Exercise aim: Each line in the records below that has the word "vibration" should be copied.

Saved data entries:
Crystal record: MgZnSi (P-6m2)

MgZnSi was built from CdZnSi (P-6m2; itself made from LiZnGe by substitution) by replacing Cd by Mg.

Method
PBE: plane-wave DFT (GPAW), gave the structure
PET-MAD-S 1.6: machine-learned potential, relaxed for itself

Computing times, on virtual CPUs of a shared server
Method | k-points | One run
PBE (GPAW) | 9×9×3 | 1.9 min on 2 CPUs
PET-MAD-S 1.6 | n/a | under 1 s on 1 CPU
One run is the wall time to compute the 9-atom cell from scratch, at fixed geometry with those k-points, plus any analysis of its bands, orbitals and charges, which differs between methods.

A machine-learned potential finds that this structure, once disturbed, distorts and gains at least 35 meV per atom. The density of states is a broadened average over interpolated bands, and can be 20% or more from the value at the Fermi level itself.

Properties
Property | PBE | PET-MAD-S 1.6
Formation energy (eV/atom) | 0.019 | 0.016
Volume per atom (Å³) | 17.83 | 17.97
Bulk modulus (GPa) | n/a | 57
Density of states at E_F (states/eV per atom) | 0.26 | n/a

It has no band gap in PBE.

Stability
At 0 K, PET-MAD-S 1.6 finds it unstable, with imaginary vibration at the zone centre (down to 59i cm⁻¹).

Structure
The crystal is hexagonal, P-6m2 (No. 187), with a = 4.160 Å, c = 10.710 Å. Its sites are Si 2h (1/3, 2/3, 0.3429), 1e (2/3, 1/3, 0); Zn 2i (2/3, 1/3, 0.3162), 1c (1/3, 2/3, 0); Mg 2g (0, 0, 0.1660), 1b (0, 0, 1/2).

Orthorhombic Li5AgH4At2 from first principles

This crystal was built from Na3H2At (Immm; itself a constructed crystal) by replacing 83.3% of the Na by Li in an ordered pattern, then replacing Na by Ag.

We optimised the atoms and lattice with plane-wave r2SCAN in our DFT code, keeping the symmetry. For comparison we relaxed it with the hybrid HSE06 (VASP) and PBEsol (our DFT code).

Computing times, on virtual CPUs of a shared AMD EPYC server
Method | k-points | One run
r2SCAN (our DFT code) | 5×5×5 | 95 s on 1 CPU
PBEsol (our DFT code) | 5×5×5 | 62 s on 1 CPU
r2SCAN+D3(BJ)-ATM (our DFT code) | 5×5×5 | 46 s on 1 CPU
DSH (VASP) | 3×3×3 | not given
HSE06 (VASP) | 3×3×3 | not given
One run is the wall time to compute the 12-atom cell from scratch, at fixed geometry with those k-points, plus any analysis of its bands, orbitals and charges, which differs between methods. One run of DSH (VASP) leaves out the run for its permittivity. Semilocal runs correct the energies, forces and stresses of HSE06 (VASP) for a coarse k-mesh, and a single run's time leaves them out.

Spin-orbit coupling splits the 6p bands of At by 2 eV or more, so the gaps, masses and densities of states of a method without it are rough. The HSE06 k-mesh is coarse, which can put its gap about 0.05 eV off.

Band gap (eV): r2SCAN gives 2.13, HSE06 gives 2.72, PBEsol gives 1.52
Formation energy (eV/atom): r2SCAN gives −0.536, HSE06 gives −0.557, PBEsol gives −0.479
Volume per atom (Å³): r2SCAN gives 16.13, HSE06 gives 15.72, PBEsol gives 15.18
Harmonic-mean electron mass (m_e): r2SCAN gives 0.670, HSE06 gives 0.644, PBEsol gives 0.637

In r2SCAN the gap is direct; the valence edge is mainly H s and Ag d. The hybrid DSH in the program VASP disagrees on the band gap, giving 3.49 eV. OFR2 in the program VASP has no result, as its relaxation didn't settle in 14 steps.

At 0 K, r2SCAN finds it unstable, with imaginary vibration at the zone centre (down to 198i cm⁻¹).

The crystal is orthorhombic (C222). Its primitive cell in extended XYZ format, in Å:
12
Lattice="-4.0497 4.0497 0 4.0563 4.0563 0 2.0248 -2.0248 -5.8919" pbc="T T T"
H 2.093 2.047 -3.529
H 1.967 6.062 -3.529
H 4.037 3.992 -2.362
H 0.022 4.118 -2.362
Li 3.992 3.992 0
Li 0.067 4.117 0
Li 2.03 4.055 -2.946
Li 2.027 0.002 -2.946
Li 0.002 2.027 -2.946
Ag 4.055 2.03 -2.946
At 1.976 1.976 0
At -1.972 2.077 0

Task solution:
At 0 K, PET-MAD-S 1.6 finds it unstable, with imaginary vibration at the zone centre (down to 59i cm⁻¹).
At 0 K, r2SCAN finds it unstable, with imaginary vibration at the zone centre (down to 198i cm⁻¹).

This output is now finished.